This article has been adapted from our sister site across the pond, Fool UK.

Releasing first-half results on Wednesday, Virgin Media (Nasdaq: VMED) told us it enjoyed its best quarter since it was formed in 2006, when it took over the operations of the U.K.'s only major cable TV operators, NTL and Telewest.

And on the same day, the company outlined its plan to return 700 million pounds to shareholders and lenders, after expressing strengthened confidence about its long-term cash flow.

In the traditionally quiet second quarter, when subscriber numbers were expected to fall, Virgin actually added 9,100 new customers, which is rather better than the net loss of 27,800 customers in the same quarter last year.

Revenue for the quarter grew by 7%, to 964 million pounds, leading to a much-improved free cash flow of 109 million pounds, a 37% boost. In fact, the three months to June made this Virgin's third successive quarter of double-digit percentage growth in operating cash flow.

Television and broadband
The improvement is mainly down to increasing demand for Virgin's high-definition TV services. That World Cup thing must have helped, along with Virgin's plans to start broadcasting Sky Sports 1 and 2 in HD, and so become the only company other than British Sky Broadcasting itself to do so.

Overall takeup of TV services continues to grow, with 25,900 more signing up for services during the quarter, bringing the total to 3.7 million – more than half of whom use Virgin's video-on-demand service.

High-speed Internet services also seem to have been a winner, with 650,000 out of its 4.2 million broadband customers now signed up for Virgin's 20mpbs and 50mbps services. That's 43% more than last year.

Cash back
As Virgin's cash flow and capital structure improves, the company plans to pay down some of its debts, with a target of getting net debt down to three times its operating cash flow within the next three years.

With spare cash, paying down debt seems sensible.

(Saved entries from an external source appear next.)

Calculated properties

compound, case, method, remark, arsenic-75 quadrupolar coupling constant CQ [MHz], integrated spin magnetization in the atom's Voronoi volume [electrons]
gallium(III) arsenide (GaAs), "(H_i + V_Ga) complex, charge 0, spin 1, about Cs symmetry, nucleus: As with 3 Ga at 2.44 to 2.46 Å, with the most spin, mean of 2 alike", r2SCAN on HSE06 geometries, the ground state is unsure, 48.1, 0.381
Simulation summary

## VWGe (P4/nmm)
vdW-DF2 results
remark: doubtful: it includes the strain energy of another functional's geometry
enthalpy of formation: 0.3 eV per atom

## SbSeO (I4/mmm)
PBEsol results
enthalpy of formation: -0.7 eV per atom

## ordered CuCl₀.₅I₀.₂₅Br₀.₂₅ (No. 82)
PET-OMAD-S+D3(BJ) (machine-learned potential) results
enthalpy of formation: -0.3 eV per atom

## BiCaBaBr (No. 166)
SevenNet-0 (machine-learned potential) results
enthalpy of formation: -1.4 eV per atom

## Al₂Ni₃Y (No. 65)
BLYP results
remark: doubtful: it includes the strain energy of another functional's geometry
enthalpy of formation: -0.6 eV per atom

## Ta₂Lu₃Y₃O₁₄ (No. 5)
PBEsol results
enthalpy of formation: -3.5 eV per atom

## PS₂ (No. 164)
r2SCAN+D3(BJ) results
enthalpy of formation: -0.1 eV per atom

## MnHfSb (No. 129)
N12 results
enthalpy of formation: -0.5 eV per atom

## Al₄PtSc₂Si₂ (No. 139)
SevenNet-0 (machine-learned potential) results
enthalpy of formation: -0.7 eV per atom

## SnPdCuAu (No. 40)
vdW-DF-cx results
remark: doubtful: it includes the strain energy of another functional's geometry
enthalpy of formation: -0.2 eV per atom

## TlDySe₂ (No. 166)
MACE-MPA-0 (machine-learned potential) results
enthalpy of formation: -1.4 eV per atom

## AuAg₃La₂ (No. 25)
r2SCAN+rVV10 results
enthalpy of formation: -0.4 eV per atom

## PtNbTiSi₃ (No. 38)
r2SCAN results
enthalpy of formation: -0.5 eV per atom

## Ir₄NbMg₃ (No. 139)
HSE06 results
remark: doubtful: it includes the strain energy of another functional's geometry
enthalpy of formation: -0.6 eV per atom

## TaMoSeTe₃ (No. 156)
LDA results
remark: doubtful: it includes the strain energy of another functional's geometry
enthalpy of formation: -0.3 eV per atom

## Cu3IrGa8 (Pm-3m)
PBEsol results
enthalpy of formation: -0.2 eV per atom

## Sn₃In₃Cu₄Sb₂ (No. 160)
PBEsol results
enthalpy of formation: 0.0 eV per atom

## Sc5RuPd4 (P4/mmm)
PBEsol results
enthalpy of formation: -0.9 eV per atom

## VWHfTe₆ (No. 156)
rev-vdW-DF2 results
enthalpy of formation: -0.3 eV per atom

## BiCdCsBr₆ (No. 163)
PET-MAD-S 1.6 (machine-learned potential) results
enthalpy of formation: -1.3 eV per atom

## NaInAs (C2/m)
PET-MAD-S 1.6 (machine-learned potential) results
enthalpy of formation: -0.5 eV per atom

## Al₃PO₇ (No. 160)
PBEsol results
enthalpy of formation: -2.9 eV per atom

## CrLaH₆ (No. 166)
PBEsol results
enthalpy of formation: -0.2 eV per atom

## Sn2SSe, sheet
WC results
remark: doubtful: it includes the strain energy of another functional's geometry
enthalpy of formation: -0.4 eV per atom

## Al₄In₂N₃Sb₃ (No. 8)
PBEsol results
enthalpy of formation: -0.4 eV per atom

## ordered Al₂Si₁.₅Ge₀.₅O₇ (No. 166)
PBEsol results
enthalpy of formation: -2.6 eV per atom

## TiBa₂O₂S₂ (No. 11)
PBEsol results
enthalpy of formation: -2.5 eV per atom

## ordered Sr₀.₅Ca₀.₅CuAl₃ (No. 38)
HSE06 results
enthalpy of formation: -0.3 eV per atom

## Ti3WCN2 (Imm2)
PET-OMAD-S (machine-learned potential) results
enthalpy of formation: -1.3 eV per atom

## Mn6C (P-31m)
RPA@r2SCAN results
remark: doubtful: it includes the strain energy of another functional's geometry
enthalpy of formation: 0.0 eV per atom

## Al₃Rh₄W (No. 139)
HSE06 results
remark: doubtful: it includes the strain energy of another functional's geometry
enthalpy of formation: -0.8 eV per atom

## Ir₂PtCoSi₄ (No. 6)
LDA results
enthalpy of formation: -0.7 eV per atom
Computed values

alpha-SnO [P4/nmm]
functional: r²SCAN+rVV10
mean atomic volume: 17 Å³/atom
experiment: volume = 18.13 Å³/atom (296 K, diffraction)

But the plan to return cash to shareholders though an accelerated share buyback program may raise some consternation, as the value of such an exercise is frequently disputed. 

Many would think a better way to give shareholders some cash would be to, er, just give them some cash -- in the form of a special dividend. Or perhaps pay down more debt before even thinking of it -- after all, covering the costs of its debt and refinancing did leave Virgin with a pre-tax loss for the half, amounting to 67 pence per share.

Still, the market seemed happy with the news, pushing the shares up 2.8% at the time of writing.

Analysts reckon Virgin Media will lose 150 million pounds before tax this year, making its 4.1 billion-pounds valuation look quite pricey. But they also expect it to turn profitable in 2011, with nearly 400 million pounds of pre-tax profits penciled in for 2012, primarily because of a big increase in its operating margins. If that can achieved, then the shares look more reasonably priced.